Friday, March 30, 2012

So THIS is How Life is Supposed to Be!

Oh my GOODNESS!! Blog friends! I cannot even tell you how much fun I've had the last few days! Weeks even! Oh glory me! I don't know why I've been letting life slip by me for so many years, when I could've grabbed it by the throat long ago and said, "ENTERTAIN ME!" Instead, I've been buried in my own head just waiting for something to happen. No, no my friends. That is not how you get your kicks and giggles in life. That is how you ride in the back seat as it drives along without your control. Now, I'm sure you're wondering how I've managed to come to this conclusion! Now, I'll tell you!
Most of you know (well, actually all of you) that I am now 21 years of age. Whoop! I'm officially official!  No longer a non-entity who gets ripped off when it comes to insurance. Hello discounts! In any case, my actual birthday was actually pretty uneventful. I slept for most of it actually, and worked for the other portion. Which was actually awesome because I have some awesome girls who seem to love me and who can ask for more?! They surprised me with an Oreo cake which was delicious! I actually didn't even realize it was for me until I saw that it said 'Happy Birthday Sidney' on it! How thick can you get, really? It was almost pathetic that I had no clue! But those girls are so sweet! T-Bone and G-Money got me some Mac and Cheese and A1 steak sauce (because that is one of my favorite things EVER) and a gift card! Oh my gosh! How sweet are they!? They also offered to take me to lunch that day, but really! A girl can only get spoiled so much before she actually can tell she's rotting! But, I did go with them and laughed my head off for most of the time! How I love my gangsta girls! I also went to dinner with my family! Oh how sweet! I love my family!! We enjoyed a lovely dinner and CPK and just had a dandy time! I went to B&N and got a new book so that was awesome too! So that is how you beat the Birthday Blues in case you're wondering!! It's great!!

****************************************

According to the blog post about turning 21, what words were on the Oreo cake?

Data supplied:

****************************************

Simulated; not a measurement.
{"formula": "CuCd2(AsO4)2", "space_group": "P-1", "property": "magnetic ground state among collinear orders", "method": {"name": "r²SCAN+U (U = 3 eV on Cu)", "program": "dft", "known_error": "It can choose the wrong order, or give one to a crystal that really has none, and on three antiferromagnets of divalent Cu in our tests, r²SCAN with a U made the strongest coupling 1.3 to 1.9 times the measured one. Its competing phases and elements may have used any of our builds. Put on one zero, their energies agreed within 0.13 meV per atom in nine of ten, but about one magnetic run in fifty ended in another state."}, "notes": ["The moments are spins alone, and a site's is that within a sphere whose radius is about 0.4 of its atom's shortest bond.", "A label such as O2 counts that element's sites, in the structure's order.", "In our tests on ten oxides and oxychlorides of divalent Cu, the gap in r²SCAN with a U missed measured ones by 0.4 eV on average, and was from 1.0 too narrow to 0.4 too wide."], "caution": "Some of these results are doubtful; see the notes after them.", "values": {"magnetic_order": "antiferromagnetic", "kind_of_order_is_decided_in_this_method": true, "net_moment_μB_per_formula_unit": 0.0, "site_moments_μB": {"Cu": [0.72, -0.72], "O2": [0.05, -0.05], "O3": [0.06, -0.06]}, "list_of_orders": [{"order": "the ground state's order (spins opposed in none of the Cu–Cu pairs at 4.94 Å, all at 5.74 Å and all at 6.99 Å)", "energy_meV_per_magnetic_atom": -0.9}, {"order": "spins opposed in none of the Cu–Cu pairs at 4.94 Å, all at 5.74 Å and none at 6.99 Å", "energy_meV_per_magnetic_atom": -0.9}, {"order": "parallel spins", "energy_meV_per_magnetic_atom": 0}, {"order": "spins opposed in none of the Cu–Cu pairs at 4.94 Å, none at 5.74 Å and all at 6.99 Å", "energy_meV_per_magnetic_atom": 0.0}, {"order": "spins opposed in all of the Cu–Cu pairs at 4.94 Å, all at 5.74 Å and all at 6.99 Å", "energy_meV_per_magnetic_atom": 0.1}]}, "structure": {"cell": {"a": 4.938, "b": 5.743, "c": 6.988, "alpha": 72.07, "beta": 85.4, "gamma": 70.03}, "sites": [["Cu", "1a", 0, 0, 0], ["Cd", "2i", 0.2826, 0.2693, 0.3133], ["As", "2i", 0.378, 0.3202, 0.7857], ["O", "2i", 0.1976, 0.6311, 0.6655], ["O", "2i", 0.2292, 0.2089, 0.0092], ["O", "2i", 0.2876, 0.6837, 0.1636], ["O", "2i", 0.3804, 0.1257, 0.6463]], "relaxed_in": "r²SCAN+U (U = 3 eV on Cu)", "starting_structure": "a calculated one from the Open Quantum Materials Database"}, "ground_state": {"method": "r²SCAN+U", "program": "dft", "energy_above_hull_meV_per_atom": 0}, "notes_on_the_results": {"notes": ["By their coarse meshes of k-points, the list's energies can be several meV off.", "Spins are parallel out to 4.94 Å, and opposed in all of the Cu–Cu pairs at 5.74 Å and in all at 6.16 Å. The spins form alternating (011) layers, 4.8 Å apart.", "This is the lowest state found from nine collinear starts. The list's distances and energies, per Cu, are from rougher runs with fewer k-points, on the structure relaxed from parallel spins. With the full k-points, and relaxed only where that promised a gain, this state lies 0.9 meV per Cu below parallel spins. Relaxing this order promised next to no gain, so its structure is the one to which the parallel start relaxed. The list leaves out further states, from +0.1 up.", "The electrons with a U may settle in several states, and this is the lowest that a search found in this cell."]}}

****************************************

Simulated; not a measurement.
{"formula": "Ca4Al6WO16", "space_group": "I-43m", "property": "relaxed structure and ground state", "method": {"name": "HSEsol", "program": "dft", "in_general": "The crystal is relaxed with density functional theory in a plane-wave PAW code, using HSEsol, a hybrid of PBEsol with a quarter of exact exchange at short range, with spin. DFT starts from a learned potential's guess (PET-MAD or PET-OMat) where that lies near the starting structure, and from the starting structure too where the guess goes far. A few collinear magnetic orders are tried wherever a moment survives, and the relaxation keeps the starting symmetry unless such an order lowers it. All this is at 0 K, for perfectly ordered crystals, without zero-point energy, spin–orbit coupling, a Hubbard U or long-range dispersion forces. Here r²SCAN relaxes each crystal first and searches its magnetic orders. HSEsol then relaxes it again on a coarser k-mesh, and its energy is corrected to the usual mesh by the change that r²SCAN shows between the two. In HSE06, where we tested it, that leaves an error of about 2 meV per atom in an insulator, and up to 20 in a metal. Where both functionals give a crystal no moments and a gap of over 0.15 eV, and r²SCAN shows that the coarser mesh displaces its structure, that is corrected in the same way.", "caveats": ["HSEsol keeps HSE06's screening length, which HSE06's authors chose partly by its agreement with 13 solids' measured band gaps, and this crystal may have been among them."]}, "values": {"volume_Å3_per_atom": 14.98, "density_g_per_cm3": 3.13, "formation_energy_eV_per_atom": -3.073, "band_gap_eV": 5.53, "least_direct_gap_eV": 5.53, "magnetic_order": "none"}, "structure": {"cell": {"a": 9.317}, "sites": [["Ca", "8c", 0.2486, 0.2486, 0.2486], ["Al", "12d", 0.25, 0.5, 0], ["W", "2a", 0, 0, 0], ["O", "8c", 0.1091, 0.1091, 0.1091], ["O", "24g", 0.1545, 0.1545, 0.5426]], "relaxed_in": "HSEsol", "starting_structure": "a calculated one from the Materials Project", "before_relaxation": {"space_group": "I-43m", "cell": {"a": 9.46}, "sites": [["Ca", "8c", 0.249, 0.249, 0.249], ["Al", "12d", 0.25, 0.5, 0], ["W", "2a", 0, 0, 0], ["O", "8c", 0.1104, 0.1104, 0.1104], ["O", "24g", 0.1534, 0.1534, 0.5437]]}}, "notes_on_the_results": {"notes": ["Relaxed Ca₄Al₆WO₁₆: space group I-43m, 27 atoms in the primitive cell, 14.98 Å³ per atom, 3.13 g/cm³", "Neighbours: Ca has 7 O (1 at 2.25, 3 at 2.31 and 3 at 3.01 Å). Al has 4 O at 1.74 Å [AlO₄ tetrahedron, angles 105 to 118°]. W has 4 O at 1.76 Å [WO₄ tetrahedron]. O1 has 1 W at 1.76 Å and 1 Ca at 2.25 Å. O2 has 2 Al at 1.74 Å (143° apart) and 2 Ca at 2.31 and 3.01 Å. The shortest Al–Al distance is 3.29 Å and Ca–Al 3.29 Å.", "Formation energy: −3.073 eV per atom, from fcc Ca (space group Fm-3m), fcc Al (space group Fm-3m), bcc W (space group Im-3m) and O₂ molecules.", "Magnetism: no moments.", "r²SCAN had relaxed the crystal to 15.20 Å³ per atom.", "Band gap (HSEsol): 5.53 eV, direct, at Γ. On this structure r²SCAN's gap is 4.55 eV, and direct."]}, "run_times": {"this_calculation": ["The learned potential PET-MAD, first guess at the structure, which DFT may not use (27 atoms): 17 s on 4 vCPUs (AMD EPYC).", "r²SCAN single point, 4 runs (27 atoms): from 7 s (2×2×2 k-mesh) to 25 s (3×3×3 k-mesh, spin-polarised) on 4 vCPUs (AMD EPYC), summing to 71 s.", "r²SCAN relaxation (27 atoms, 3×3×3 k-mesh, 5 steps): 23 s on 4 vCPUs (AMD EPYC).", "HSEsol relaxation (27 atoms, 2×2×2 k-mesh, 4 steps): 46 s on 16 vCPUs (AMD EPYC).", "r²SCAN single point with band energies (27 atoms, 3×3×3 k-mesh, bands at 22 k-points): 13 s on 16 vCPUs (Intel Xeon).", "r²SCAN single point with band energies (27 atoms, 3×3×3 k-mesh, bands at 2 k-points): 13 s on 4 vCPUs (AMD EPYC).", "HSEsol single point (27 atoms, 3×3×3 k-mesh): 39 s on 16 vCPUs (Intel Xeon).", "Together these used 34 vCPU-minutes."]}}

****************************************

Your solution:
"Happy Birthday Sidney"